Michael Fischetti is executive director of the National Contract Management Association.

Having recently attended an event by the National Association of State Procurement Officials (NASPO), one is struck by the alignment of the issues, conversations, and knowledge areas across different sectors. There is much these days that supply chain, state, local, and federal communities could learn from each other. Yet real or perceived organizational, logistical, and cultural differences persist, limiting the identification of problems within one community or another, as well as potential solutions. The challenge is to look beyond norms and see opportunities across sectors and even nations. The following are basic principles incorporated into the American Bar Association's state and local "Model Procurement Code":

1. Competition

2. Ethics

3. Predictability (stability, advanced publication, accountability)

4. Clear Statements of Procurement Needs

5. Equal Treatment of Bidders/Offerors

6. Methods of Source Selection

7. Bid/Proposal Evaluation

8. Reduction in Transaction Costs for Public- and Private-Sector Entities

9. Procurement of Construction-Related Services

10. Remedies

11. Facilitation of Intergovernmental Transactions (Cooperative Procurements)

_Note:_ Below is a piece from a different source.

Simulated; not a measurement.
{"formula": "Ga6Al", "space_group": "P4/nbm", "property": "relaxed structure and formation energy", "method": {"name": "r²SCAN", "program": "dft", "known_error": "On alloys and other crystals with few anions or none in our tests, it missed measured formation enthalpies by 0.05 eV per atom and volumes by 1.5% on average. Its competing phases and elements may have used any of our builds. Put on one zero, their energies agreed within 0.13 meV per atom in nine of ten, but about one magnetic run in fifty ended in another state."}, "notes": ["The hull is built from a list of measured and predicted phases of these elements, in the same method. Most of those were relaxed by a learned potential and then loosely by DFT, which in a few left the potential's cell as it was.", "The states at the Fermi level are averaged over about 0.1 eV.", "A label such as Ga1 counts that element's sites, in the structure's order.", "The formation energy is relative to α-Ga and fcc Al.", "Our list of phases has no other structure of this formula, so none was compared."], "caution": "Some of these results are doubtful; see the notes after them.", "structure": {"origin_choice": 2, "cell": {"a": 6.248, "c": 6.797}, "sites": [["Ga", "4g", 0.25, 0.25, 0.179], ["Ga", "8m", 0.0902, 0.9098, 0.3464], ["Al", "2c", 0.75, 0.25, 0]], "relaxed_in": "r²SCAN", "before_relaxation": {"source": "a calculated one from the Alexandria database", "space_group": "P4/nbm", "origin_choice": 2, "cell": {"a": 5.702, "c": 8.257}, "sites": [["Ga", "4g", 0.25, 0.25, 0.1506], ["Ga", "8m", 0.0735, 0.9265, 0.353], ["Al", "2c", 0.75, 0.25, 0]]}}, "values": {"formation_energy_eV_per_atom": 0.148, "energy_above_hull_meV_per_atom": 148, "cohesive_energy_eV_per_atom": 2.8, "band_gap_eV": 0.0, "states_at_fermi_level_per_eV_per_atom": 0.41, "unenhanced_sommerfeld_coefficient_mJ_per_K2_per_mol_of_atoms": 0.97, "density_g_per_cm3": 5.57, "volume_Å3_per_atom": 18.95, "magnetic_order": "none", "dimensions_of_bonding": 3, "is_polar": false, "nearest_neighbours_Å": {"Ga–Ga": 2.43, "Ga–Al": 2.75}, "neighbours": {"Ga1": "5 Ga (1 at 2.43 and 4 at 2.61 Å) [square pyramid]", "Ga2": "6 Ga at 2.61 to 2.89 Å and 1 Al at 2.75 Å", "Al": "4 Ga at 2.75 Å"}, "lowest_mixture_of_other_formulas": [{"formula": "Ga", "share_of_atoms": 0.857}, {"formula": "Al", "share_of_atoms": 0.143}], "energy_above_that_mixture_meV_per_atom": 148}, "notes_on_the_results": {"notes": ["DFT reaches this structure both by itself and after a learned potential has taken the relaxation's first steps. No distortion of lower symmetry was looked for, except any that an order of spins or orbitals brings, so the crystal may be unstable against one.", "The crystal's relaxation moved far from the starting structure.", "No moments survive from a start with parallel spins."]}, "run_times": {"relaxation_and_ground_state": ["The learned potential PET-MAD, first guess at the structure, which DFT may not use (14 atoms): 7 s on 4 vCPUs (AMD EPYC).", "r²SCAN single point, 5 runs (14 atoms): from 11 s (128 k-points, light settings) to 31 s (320 k-points) on 4 vCPUs (Intel Xeon), summing to 98 s.", "r²SCAN relaxation, 3 runs (14 atoms): from 6 s (320 k-points, 5 steps) to 23 s (150 k-points, 7 steps) on 16 vCPUs, summing to 38 s.", "r²SCAN relaxation, 2 runs (14 atoms, 64 k-points): 11 s (2 steps) and 28 s (11 steps) on 4 vCPUs (Intel Xeon).", "r²SCAN single point with band energies (14 atoms, 192 k-points, bands at 90 k-points): 5 s on 16 vCPUs (AMD EPYC).", "Together these used 21 vCPU-minutes."]}}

The terminology, while slightly different, easily aligns with the federal level. For example, category management, a long-time concept in retailing and procurement, is a new buzzword within federal acquisition. Everybody that services that market is quickly designing new or existing courses and events around it. One conclusion is that some of today's best new initiatives can be drawn from what is already known to work somewhere else. The wheel isn't being reinvented. Perhaps the most important aspect is the development of technology that allows for more effective communication.

It's unfortunate that not enough communication occurs between sectors. Many agencies and companies consider themselves unique. Larger, complex procurement offices can convince themselves they are superior in expertise for specific acquisition services and commodities. Therefore, they're not open to learning from smaller organizations they consider to be less significant.

Smaller agencies (or states, localities, or companies) can conversely believe themselves unable to follow great ideas from larger, better-resourced organizations of prominence and stature, believing they don't have the deep pockets or expertise necessary. Either way, mixing of ideas, best practices, or even movement of professionals between the various sectors and communities is unnecessarily limited.

Of course, everyone internally has to be receptive, involved, and responsible for executing new ideas, which may involve giving something up. Again, with the example of category management, meaningful achievement of higher goals can occur, but not without fundamental government change, including how agency budgets are developed and distributed. This includes significant buy-in from Congress and senior agency officials. This might conflict with other competing goals. The challenge is great, but examples of successful application can be found, particularly where special circumstances existed.

Other methods of looking outside the box go beyond traditional professional offices, networks, communities, and professions within existing organizations. "Not in my backyard" internal finger-pointing at the contracting officer, program manager, training institutions, instructors, budget officials, requirement's generators, budget officials, contractors, trade groups, regulations, statutes, Congress, etc., throws responsibility over the fence to others and doesn't move the needle. "All of the above" are responsible for improvement.

A controversial set of recent articles in Contract Management magazine having to do with the gap between acquisition leadership versus others' perception of existing contracting workforce quality and skill gaps exemplifies this and helps to explain why it occurs. The leaders of acquisition staff are also accountable, along with those in related fields and far beyond, to include those who promulgate a continuing stream of laws and rules that can't be properly executed, those not open to change, those critical of the process for self-serving reasons, and all who are unwilling to look outside the box. This includes looking across the federal environment as well as the thousands of commercial, state, and local entities that face similar challenges.